At this point, speakerconf has run 5 times in 4 years - in Aruba and Italy. Josh and I are happy with what we've created, and a few follow up entires will list the attributes of speakerconf that make it a unique and successful event. This post, however, should serve as a quick view into what a typical day is like at speakerconf.
Each day begins unofficially at breakfast. There's no assigned meeting time, but people generally start appearing around 9:00am. There are no assigned tables, and people usually just break off into small, ad hoc groups of 3 or 4. It's rare to find one of these tables not talking about what interested them from the day before, or what they're looking forward to discussing that day. Following breakfast, people begin filling into the conference room, and presentations begin at 10:00am sharp. Each presentation generally takes between 10 and 30 minutes. There's usually a ton of questions that go with each presentation, thus the variable talk time-slot. We attempt to get 4 presentations done each morning, and usually end up leaving 'late' for lunch.
Lunch generally lasts an hour, and is done at one of the local restaurants (not in the conference room). Attendees break into small groups and go to different restaurants. Most often, people go to lunch with someone they want to discuss a specific idea with, or someone they haven't previously dined with. After lunch everyone makes their way back to the conference room for 4 more presentations.

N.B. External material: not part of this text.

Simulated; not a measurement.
{"formula": "PdTeSe", "space_group": "P3m1", "property": "relaxed structure and formation energy", "method": {"name": "r²SCAN+rVV10", "program": "dft", "known_error": "On layered crystals in our tests, it missed measured formation enthalpies by 0.08 eV per atom and volumes by 1.9% on average. Its competing phases and elements may have used any of our builds. Put on one zero, their energies agreed within 0.13 meV per atom in nine of ten, but about one magnetic run in fifty ended in another state."}, "notes": ["A learned potential took the relaxation's first steps, and DFT finished it. No distortion of lower symmetry was looked for, except any that an order of spins or orbitals brings, so the crystal may be unstable against one.", "The values with spin–orbit coupling rest on a further run, with no atom moved. All the others leave it out.", "The hull is built from a list of measured and predicted phases of these elements, in the same method. Most of those were relaxed by a learned potential and then loosely by DFT, which in a few left the potential's cell as it was.", "In our tests the cohesive energies of 22 transition metals missed by 0.4 eV per atom on average, and a compound carries its elements' errors in proportion.", "The states at the Fermi level are averaged over about 0.1 eV.", "The formation energy is relative to fcc Pd (ferromagnetic in r²SCAN+rVV10, unlike the real metal; the moments lower that metal by about 10 meV per Pd atom), trigonal Te and trigonal Se.", "Our list of phases has no other structure of this formula, so none was compared.", "The relaxed crystal is itself among the listed phases, one from the Materials Project."], "values": {"formation_energy_eV_per_atom": -0.34, "energy_above_hull_meV_per_atom": 0, "cohesive_energy_eV_per_atom": 3.56, "band_gap_eV": 0.0, "states_at_fermi_level_per_eV_per_atom": 0.43, "unenhanced_sommerfeld_coefficient_mJ_per_K2_per_mol_of_atoms": 1.02, "density_g_per_cm3": 7.88, "volume_Å3_per_atom": 21.98, "magnetic_order": "none", "formation_energy_with_spin_orbit_eV_per_atom": -0.337, "band_gap_with_spin_orbit_eV": 0.0, "states_at_fermi_level_with_spin_orbit_per_eV_per_atom": 0.43, "dimensions_of_bonding": 2, "is_polar": true, "nearest_neighbours_Å": {"Pd–Se": 2.59, "Pd–Te": 2.66}, "neighbours": {"Pd": "3 Se at 2.59 Å and 3 Te at 2.66 Å [PdSe₃Te₃ octahedron, angles 84 to 98°]", "Te": "3 Pd at 2.66 Å", "Se": "3 Pd at 2.59 Å"}, "shortest_distances_of_other_pairs_Å": {"Pd–Pd": 3.91}, "lowest_mixture_of_other_formulas": [{"formula": "PdSe2", "space_group": "P-3m1", "share_of_atoms": 0.5, "formation_energy_eV_per_atom": -0.323, "structure_is_by_analogy": true}, {"formula": "PdTe2", "space_group": "P-3m1", "share_of_atoms": 0.5, "formation_energy_eV_per_atom": -0.349, "structure_is_from": "the Materials Project"}], "energy_above_that_mixture_meV_per_atom": -4}, "structure": {"cell": {"a": 3.908, "c": 4.984}, "sites": [["Pd", "1a", 0, 0, 0], ["Te", "1b", "1/3", "2/3", 0.2824], ["Se", "1c", "2/3", "1/3", 0.746]], "relaxed_in": "r²SCAN+rVV10", "before_relaxation": {"source": "a calculated one from the Materials Project", "space_group": "P3m1", "cell": {"a": 3.927, "c": 5.029}, "sites": [["Pd", "1a", 0, 0, 0], ["Te", "1b", "1/3", "2/3", 0.2784], ["Se", "1c", "2/3", "1/3", 0.7484]]}}, "notes_on_the_results": {"notes": ["Through its 3 Te and 3 Se, Pd shares edges with 6 Pd.", "The strongest bonds, judged by their lengths, form layers, and the shortest contact between those is Te–Se at 3.23 Å.", "The PdSe₂ in the mixture lies 9 meV per atom below a measured form, which is in space group Pbca (COD 1539273).", "No lower state came from starting with parallel spins."]}, "run_times": {"relaxation_and_ground_state": ["r²SCAN+rVV10 single point, 4 runs (3 atoms): from 7 s (144 k-points, spin-polarised) to 12 s (486 k-points, spin-polarised, light settings) on 4 vCPUs (AMD EPYC), summing to 35 s.", "r²SCAN+rVV10 relaxation (3 atoms, 800 k-points, 7 steps): 18 s on 4 vCPUs (AMD EPYC).", "r²SCAN+rVV10 relaxation (3 atoms, 3,757 k-points, 5 steps): 18 s on 16 vCPUs (AMD EPYC).", "r²SCAN+rVV10 single point with band energies (3 atoms, 800 k-points, bands at 406 k-points): 19 s on 4 vCPUs (AMD EPYC).", "r²SCAN+rVV10 single point with density of states (3 atoms, 2,304 k-points): 21 s on 4 vCPUs (AMD EPYC).", "r²SCAN+rVV10+SOC single point with density of states (3 atoms, 2,304 k-points): 24 s on 16 vCPUs (AMD EPYC).", "Together these used 17 vCPU-minutes."]}}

On a good day, we'll be done with presentations by 3pm; however, (due to the q&a for each presentation) we're usually done with presentations between 3:30pm and 4:00pm.
Once the presentations end we move out of the conference room and into a space that allows us to have many smaller discussions. The split is ad hoc once again, and, just like lunch, is often based on digging further into a presented topic or meeting a new person. These discussions often begin with most of the presenters in attendance, and people only seem to leave if they have personal or business matters to attend to. These smaller discussions end (or rather, are put on hold) at 6:45pm at the latest.
Dinner is always at a local restaurant (outside of the hotel), and usually begins around 7:00pm. Just like every other meal, attendees break up into unassigned, smaller groups of 3-6 people. Dinners are usually at least 3 courses, and offer plenty of time to dig deep into whatever subject drove you to select your dinner companions. Once dinner is complete everyone heads back to the hotel, and those that still have the energy to have further discussions generally make their way to the hotel bar. It's not uncommon for those that have already completed their presentations to stay out past 2am - and still get themselves to the 9:00am breakfast the following morning.
That's a pretty typical day at speakerconf. If it doesn't sound exhausting, then I haven't done a very good job of describing it. However, it's equally exhausting as it is inspiring, and the days at speakerconf are some of my favorite days of the year.